• _What needs to be done_: From the line containing "average Bader charge of Ca: 1.59 e" through the last line of the data, return those lines exactly as written and nothing more.

------------------------------------------------------------------------

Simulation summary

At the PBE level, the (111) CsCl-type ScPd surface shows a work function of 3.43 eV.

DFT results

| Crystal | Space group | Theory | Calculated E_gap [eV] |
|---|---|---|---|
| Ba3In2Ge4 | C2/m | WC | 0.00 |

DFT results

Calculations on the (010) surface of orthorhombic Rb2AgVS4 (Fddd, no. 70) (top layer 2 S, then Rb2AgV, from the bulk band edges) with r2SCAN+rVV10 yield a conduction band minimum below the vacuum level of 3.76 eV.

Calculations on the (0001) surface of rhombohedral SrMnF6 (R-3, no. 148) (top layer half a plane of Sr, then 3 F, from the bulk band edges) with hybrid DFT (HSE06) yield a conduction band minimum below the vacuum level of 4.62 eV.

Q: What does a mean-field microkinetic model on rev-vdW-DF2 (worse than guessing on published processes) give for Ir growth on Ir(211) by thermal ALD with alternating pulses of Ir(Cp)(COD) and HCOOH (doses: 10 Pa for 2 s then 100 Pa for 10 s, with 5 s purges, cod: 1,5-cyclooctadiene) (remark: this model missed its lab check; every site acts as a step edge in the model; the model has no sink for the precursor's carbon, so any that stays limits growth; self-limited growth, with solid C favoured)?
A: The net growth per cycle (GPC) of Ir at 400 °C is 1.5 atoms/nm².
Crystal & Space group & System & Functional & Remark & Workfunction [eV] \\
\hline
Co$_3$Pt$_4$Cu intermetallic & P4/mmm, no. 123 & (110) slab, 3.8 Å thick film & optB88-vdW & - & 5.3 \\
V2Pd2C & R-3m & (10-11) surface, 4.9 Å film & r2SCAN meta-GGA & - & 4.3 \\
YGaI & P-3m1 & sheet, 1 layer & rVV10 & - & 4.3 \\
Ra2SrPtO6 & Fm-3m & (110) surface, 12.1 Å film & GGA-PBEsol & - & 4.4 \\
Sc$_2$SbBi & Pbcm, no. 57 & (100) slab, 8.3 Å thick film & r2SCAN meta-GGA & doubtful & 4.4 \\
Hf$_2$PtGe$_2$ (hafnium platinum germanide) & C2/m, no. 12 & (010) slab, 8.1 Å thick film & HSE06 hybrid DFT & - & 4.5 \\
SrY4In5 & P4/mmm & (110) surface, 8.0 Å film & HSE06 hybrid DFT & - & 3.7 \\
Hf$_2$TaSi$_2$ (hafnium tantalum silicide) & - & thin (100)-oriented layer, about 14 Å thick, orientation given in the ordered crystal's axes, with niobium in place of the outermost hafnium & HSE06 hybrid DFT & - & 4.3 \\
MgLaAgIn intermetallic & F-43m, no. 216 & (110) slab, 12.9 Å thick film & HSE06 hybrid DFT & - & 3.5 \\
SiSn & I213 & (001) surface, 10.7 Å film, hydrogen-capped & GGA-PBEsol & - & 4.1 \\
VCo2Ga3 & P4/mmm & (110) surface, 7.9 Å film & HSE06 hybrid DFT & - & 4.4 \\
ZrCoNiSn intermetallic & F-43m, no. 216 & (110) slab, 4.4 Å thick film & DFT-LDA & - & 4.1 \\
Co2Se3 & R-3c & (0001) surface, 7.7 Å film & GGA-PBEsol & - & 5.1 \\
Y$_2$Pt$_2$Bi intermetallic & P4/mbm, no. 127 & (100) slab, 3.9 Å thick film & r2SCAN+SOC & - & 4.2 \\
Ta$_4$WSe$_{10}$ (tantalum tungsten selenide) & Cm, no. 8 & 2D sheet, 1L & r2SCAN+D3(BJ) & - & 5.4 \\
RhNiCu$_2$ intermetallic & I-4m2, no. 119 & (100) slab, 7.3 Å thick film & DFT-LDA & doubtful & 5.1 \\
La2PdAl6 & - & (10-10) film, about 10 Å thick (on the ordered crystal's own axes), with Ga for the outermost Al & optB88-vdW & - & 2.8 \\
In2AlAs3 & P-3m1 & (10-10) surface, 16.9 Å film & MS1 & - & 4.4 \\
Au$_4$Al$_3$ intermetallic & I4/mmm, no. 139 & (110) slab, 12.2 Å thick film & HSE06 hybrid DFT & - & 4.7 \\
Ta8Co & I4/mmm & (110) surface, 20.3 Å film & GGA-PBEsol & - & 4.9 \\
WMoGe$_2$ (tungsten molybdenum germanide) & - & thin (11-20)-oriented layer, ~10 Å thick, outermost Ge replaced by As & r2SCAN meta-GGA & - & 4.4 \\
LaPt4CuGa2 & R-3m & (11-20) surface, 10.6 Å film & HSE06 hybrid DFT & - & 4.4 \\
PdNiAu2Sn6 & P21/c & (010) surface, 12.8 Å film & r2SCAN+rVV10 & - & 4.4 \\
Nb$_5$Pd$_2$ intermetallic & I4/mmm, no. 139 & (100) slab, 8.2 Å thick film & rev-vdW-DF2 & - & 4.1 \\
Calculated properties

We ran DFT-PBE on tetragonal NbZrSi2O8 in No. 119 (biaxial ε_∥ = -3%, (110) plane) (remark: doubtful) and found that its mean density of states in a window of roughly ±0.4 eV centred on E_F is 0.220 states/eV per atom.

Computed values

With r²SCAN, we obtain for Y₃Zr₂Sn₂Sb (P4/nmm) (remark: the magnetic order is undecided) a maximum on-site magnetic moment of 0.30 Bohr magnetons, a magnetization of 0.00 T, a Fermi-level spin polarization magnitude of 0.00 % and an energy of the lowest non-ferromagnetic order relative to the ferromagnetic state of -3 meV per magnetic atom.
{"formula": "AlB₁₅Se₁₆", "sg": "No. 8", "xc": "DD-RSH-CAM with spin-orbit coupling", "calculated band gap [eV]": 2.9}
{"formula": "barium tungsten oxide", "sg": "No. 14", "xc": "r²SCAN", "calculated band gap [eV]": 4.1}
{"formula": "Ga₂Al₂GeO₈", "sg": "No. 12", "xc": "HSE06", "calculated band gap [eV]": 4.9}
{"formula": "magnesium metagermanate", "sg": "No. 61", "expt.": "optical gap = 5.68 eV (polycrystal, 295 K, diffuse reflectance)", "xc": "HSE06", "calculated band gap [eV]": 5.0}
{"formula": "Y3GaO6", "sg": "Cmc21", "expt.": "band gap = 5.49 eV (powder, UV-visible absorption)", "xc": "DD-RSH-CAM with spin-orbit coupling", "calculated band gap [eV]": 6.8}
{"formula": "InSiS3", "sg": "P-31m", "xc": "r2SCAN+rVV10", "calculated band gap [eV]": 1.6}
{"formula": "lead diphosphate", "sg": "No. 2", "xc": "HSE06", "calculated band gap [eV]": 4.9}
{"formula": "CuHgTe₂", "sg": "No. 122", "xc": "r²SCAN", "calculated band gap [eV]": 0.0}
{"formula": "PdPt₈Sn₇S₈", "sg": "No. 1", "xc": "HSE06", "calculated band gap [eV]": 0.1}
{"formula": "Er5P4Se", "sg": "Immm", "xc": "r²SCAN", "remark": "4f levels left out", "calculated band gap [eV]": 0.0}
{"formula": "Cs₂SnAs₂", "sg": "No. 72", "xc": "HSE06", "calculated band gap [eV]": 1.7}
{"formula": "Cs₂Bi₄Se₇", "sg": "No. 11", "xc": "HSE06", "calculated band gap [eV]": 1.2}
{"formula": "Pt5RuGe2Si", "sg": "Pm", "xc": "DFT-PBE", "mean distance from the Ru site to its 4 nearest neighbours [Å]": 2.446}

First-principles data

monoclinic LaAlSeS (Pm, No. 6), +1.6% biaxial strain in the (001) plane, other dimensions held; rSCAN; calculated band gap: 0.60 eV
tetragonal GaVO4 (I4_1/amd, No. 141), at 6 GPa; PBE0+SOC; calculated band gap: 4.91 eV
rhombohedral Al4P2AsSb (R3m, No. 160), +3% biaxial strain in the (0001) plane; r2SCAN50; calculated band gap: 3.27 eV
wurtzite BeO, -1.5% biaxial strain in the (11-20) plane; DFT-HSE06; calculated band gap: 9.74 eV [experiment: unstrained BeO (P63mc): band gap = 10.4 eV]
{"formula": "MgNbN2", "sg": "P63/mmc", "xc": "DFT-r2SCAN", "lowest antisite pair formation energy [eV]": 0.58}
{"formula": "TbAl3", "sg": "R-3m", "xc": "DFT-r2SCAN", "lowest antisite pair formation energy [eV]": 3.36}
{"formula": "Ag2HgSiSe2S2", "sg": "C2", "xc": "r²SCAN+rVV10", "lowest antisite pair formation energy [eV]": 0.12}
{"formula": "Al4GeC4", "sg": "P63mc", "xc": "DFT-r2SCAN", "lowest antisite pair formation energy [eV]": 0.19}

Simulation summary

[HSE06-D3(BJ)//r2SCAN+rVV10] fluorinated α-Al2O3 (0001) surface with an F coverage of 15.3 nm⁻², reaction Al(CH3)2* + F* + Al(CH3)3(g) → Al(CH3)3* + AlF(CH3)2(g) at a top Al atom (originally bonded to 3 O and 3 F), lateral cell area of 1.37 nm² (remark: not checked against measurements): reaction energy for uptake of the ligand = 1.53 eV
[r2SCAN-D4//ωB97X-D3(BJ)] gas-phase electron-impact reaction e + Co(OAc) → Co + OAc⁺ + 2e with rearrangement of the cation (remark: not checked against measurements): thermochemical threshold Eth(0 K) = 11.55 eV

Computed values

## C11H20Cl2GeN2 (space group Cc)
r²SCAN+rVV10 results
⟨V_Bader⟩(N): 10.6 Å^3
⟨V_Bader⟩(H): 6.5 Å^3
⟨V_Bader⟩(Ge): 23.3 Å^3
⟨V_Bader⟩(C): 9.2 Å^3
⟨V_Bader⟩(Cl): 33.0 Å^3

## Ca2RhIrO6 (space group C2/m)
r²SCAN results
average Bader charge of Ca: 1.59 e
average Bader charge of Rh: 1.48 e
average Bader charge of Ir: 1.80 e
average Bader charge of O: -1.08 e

------------------------------------------------------------------------

• _Task response_:
average Bader charge of Ca: 1.59 e
average Bader charge of Rh: 1.48 e
average Bader charge of Ir: 1.80 e
average Bader charge of O: -1.08 e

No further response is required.